_What the task asks_: The string "energy" appears in some lines of the entries that follow; copy each such line.

(Stored data)
++++

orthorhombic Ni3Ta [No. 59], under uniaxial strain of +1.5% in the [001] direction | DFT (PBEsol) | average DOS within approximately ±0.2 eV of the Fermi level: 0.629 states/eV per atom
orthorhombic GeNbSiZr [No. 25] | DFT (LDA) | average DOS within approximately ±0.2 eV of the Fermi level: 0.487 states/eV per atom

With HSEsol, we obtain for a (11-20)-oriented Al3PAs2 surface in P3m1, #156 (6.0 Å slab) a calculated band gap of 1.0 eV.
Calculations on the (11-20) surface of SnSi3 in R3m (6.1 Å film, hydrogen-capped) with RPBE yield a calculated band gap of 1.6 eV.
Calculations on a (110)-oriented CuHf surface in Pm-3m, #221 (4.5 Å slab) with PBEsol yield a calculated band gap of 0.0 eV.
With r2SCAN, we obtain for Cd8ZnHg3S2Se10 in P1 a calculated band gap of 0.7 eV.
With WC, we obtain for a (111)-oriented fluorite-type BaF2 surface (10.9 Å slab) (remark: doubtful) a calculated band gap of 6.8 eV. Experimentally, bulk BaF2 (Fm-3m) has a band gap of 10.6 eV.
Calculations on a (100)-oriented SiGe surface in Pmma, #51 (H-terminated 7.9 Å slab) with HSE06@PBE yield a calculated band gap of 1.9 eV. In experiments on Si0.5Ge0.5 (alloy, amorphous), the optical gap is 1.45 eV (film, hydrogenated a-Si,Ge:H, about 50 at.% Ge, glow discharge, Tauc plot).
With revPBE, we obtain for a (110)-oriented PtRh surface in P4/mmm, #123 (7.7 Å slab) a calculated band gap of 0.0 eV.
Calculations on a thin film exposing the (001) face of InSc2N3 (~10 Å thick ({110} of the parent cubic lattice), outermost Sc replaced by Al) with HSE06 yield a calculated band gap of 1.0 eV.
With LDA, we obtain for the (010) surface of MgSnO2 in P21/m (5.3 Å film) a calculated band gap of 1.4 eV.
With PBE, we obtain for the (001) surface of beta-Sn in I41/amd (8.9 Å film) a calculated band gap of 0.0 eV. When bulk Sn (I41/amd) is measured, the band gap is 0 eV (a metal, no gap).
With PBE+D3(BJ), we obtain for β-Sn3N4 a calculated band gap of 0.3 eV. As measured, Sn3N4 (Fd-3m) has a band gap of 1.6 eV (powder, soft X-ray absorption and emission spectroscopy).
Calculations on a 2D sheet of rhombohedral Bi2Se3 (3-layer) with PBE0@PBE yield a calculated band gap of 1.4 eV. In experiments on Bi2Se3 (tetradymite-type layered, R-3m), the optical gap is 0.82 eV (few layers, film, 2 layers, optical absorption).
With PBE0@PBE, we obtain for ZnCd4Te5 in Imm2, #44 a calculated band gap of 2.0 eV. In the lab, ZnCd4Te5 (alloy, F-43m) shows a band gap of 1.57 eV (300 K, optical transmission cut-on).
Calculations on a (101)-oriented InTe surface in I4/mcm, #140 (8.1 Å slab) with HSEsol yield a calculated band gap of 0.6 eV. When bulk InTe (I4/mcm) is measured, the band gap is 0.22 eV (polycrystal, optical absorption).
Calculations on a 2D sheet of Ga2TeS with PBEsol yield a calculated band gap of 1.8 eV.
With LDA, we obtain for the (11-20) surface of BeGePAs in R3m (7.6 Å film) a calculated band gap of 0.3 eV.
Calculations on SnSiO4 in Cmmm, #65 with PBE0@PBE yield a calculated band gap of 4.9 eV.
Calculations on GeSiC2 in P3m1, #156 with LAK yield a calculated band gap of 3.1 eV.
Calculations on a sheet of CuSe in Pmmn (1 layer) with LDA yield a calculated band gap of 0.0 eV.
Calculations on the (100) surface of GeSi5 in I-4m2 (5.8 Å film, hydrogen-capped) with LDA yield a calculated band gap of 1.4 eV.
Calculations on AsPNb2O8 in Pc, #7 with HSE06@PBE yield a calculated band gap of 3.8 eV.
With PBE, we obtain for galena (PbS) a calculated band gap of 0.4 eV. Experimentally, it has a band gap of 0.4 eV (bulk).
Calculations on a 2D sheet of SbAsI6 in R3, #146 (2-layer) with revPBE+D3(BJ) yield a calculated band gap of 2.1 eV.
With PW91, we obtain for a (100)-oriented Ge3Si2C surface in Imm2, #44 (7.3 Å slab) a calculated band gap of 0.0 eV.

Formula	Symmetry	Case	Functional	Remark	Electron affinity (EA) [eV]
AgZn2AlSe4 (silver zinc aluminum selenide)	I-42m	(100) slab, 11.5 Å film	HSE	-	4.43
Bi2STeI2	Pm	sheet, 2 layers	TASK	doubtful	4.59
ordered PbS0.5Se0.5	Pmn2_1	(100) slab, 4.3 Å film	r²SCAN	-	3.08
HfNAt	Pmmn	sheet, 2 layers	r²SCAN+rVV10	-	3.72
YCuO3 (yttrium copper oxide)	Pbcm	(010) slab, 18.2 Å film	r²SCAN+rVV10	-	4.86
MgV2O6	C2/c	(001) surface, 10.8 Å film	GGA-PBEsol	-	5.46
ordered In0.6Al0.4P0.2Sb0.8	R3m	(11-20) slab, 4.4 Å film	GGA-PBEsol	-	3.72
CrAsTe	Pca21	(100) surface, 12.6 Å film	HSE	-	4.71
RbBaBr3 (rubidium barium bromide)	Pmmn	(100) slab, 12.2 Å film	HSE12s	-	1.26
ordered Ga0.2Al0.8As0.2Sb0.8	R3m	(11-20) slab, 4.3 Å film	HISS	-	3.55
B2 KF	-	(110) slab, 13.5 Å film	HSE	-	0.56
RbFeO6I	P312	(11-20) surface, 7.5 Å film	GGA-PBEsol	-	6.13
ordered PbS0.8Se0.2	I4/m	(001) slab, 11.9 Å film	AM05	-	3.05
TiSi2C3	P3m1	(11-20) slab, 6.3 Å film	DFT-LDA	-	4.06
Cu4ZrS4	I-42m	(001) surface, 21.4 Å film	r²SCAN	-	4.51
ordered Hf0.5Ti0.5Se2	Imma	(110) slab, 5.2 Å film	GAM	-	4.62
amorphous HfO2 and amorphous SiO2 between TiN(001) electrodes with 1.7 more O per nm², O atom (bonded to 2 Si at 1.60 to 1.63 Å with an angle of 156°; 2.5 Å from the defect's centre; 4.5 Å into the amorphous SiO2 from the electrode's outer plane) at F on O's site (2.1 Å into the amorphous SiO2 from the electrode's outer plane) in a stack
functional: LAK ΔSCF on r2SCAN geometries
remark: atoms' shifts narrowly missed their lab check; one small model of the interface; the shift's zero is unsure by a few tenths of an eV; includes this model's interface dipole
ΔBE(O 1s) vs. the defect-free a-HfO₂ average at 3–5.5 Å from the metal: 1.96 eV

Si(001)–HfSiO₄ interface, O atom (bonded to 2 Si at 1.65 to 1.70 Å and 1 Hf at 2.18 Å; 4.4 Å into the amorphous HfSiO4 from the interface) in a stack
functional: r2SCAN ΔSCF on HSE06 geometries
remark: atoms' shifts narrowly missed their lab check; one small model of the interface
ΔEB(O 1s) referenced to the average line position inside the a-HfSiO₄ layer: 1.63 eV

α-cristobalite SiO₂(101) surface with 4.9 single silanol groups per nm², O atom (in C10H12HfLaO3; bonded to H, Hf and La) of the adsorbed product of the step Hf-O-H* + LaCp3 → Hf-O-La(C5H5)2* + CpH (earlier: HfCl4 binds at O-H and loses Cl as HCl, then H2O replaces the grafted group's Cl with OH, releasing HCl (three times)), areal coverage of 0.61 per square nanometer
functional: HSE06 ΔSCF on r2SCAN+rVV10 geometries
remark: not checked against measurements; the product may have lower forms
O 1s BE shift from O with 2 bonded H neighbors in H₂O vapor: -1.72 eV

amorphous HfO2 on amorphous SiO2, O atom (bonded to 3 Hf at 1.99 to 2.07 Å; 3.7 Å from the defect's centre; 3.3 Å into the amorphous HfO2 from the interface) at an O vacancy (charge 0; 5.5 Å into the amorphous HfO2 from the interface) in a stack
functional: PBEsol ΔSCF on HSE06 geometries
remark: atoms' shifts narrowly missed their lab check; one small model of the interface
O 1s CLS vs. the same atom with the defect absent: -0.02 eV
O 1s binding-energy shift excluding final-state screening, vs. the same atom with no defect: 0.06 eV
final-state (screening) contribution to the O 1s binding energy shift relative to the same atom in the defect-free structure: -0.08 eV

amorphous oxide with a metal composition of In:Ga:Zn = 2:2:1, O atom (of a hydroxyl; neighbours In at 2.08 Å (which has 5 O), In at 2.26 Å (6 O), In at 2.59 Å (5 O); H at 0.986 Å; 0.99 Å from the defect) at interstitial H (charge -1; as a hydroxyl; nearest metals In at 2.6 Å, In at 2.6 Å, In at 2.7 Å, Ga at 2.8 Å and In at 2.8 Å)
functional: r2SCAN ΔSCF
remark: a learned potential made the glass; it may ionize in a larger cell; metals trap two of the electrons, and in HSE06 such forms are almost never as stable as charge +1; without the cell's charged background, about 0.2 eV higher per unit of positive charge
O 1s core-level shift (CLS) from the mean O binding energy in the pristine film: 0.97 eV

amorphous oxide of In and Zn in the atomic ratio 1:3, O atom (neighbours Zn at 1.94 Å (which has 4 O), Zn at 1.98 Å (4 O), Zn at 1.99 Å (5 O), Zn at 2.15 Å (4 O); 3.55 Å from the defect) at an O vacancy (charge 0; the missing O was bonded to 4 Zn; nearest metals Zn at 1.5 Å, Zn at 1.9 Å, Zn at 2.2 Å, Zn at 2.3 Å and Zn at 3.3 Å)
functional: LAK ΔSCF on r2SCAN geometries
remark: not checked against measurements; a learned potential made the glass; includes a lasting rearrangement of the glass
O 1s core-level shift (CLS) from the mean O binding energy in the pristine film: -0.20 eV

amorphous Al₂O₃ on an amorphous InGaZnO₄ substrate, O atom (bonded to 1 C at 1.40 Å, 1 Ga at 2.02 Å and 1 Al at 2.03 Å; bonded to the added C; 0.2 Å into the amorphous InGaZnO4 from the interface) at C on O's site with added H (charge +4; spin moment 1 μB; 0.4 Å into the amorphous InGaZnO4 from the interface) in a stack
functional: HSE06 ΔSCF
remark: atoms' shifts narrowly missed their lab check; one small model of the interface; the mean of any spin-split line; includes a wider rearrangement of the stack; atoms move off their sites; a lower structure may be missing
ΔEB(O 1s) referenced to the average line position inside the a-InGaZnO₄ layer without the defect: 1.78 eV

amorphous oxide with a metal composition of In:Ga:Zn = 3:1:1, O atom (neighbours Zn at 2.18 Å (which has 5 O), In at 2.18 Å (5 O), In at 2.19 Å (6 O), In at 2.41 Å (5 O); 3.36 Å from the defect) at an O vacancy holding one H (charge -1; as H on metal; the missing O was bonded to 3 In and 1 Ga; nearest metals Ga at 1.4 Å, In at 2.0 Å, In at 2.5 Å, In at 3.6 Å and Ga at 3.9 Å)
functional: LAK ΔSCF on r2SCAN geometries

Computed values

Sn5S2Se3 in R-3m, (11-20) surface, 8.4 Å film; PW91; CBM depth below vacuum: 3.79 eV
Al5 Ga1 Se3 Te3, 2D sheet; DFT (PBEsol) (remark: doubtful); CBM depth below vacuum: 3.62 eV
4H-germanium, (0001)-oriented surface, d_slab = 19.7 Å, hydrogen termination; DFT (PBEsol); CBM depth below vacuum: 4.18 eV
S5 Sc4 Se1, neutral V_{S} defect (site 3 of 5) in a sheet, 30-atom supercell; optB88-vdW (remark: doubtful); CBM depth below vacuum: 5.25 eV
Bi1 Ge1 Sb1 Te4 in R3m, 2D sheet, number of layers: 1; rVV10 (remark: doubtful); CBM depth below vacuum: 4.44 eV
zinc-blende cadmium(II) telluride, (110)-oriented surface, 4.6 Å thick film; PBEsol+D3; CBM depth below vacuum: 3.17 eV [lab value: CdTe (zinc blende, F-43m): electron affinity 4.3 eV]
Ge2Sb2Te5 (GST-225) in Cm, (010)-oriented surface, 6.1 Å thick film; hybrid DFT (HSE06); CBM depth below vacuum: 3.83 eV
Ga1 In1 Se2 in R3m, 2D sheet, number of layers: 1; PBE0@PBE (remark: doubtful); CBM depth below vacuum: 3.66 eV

++++

_Solved problem_:
O 1s binding-energy shift excluding final-state screening, vs. the same atom with no defect: 0.06 eV
final-state (screening) contribution to the O 1s binding energy shift relative to the same atom in the defect-free structure: -0.08 eV
O 1s core-level shift (CLS) from the mean O binding energy in the pristine film: 0.97 eV
O 1s core-level shift (CLS) from the mean O binding energy in the pristine film: -0.20 eV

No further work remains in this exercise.